3.  A forcible detainer action is cumulative, not exclusive, of other remedies. Woodfork v. Bank of Am., No. 14–12–00927–CV, 2013 WL 5637751, at *2 (Tex.App.-Houston [14th Dist.] Oct. 15, 2013, no pet.) (mem.op.) (citing Salaymeh v. Plaza Centro, LLC, 264 S.W.3d 431, 435 (Tex.App.-Houston [14th Dist.] 2008, no pet.)). Thus, a forcible detainer suit in justice court may be brought concurrently with a proceeding in a different court even if the proceeding may result in a different outcome than the forcible detainer suit. Id.

4.  We note that some sister courts have held that, without a landlord-tenant relationship, a justice court has no jurisdiction to enter judgment on a forcible detainer action. See Rus–Ann Dev., Inc. v. ECGC, Inc., 222 S.W.3d 921, 925–26 (Tex.App.-Tyler 2007, no pet.). This court, however, has held that the relationship is not jurisdictional but is just one of the elements required by Texas Property Code section 24.002 to support a forcible detainer action. Acad. Corp. v. Sunwest N.O.P., Inc., 853 S.W.2d 833, 834 (Tex.App.-Houston [14th Dist.] 1993, writ denied). Olley does not complain about the trial court's conclusion of law that no landlord-tenant relationship existed.

5.  Olley also argues that the hotel had authorization to charge his credit card to cure the late payment, but failed to do so.

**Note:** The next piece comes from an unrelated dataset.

antimony(0001) grown on cadmium diarsenide (100) by ML-r²SCAN+rVV10 (remark: this method failed a lab check) => work per unit area to separate the interface into two free surfaces 0.5 J/m2
monolayer palladium diselenide supported on nickel(100) by ML-r²SCAN+rVV10 => energy per unit area to separate the interface into unrelaxed slabs 3.4 J/m2
La<sub>2</sub>Ti<sub>4</sub>N<sub>3</sub> (No. 166) by ML-DFT (r2SCAN) => predicted band gap 0.0 eV
Ag<sub>8</sub>IrRu<sub>3</sub>O<sub>16</sub> (No. 166) by ML-DFT-LDA => bulk modulus 145 GPa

6.  We note that the trial court awarded to the hotel possession of the hotel room as well as monetary damages for rent during the time the Olleys occupied the hotel room. Although Olley asks us to render a take nothing judgment against the hotel, he does not argue on appeal that the trial court erroneously awarded damages to the hotel. Thus, we need not address that issue. Olley also complains that the trial court signed a temporary restraining order preventing him from returning to the hotel to retrieve his belongings. However, Ms. Olley was allowed to enter the hotel room and gather the Olleys' personal belongings. The constable noted that “only property that was damaged or trash was left.” Moreover, this appeal is limited to the trial court's judgment awarding possession of the property to the hotel and the trial court's temporary restraining order. The Olleys cannot bring any complaints against the hotel for its post-judgment actions in this appeal. See Marshall, 198 S.W.3d at 788 (noting damages sought for fair market value of lost leasehold interest “did not arise until after ․ county court appeal was complete”). Olley further complains that the trial court did not allow him to assert counterclaims against the hotel. We note that counterclaims are not permitted in eviction cases because the only issue is the right to actual possession of the subject property. Tex.R. Civ. P. 510.3(e). Such claims may be brought in a separate suit in a court of proper jurisdiction. Id.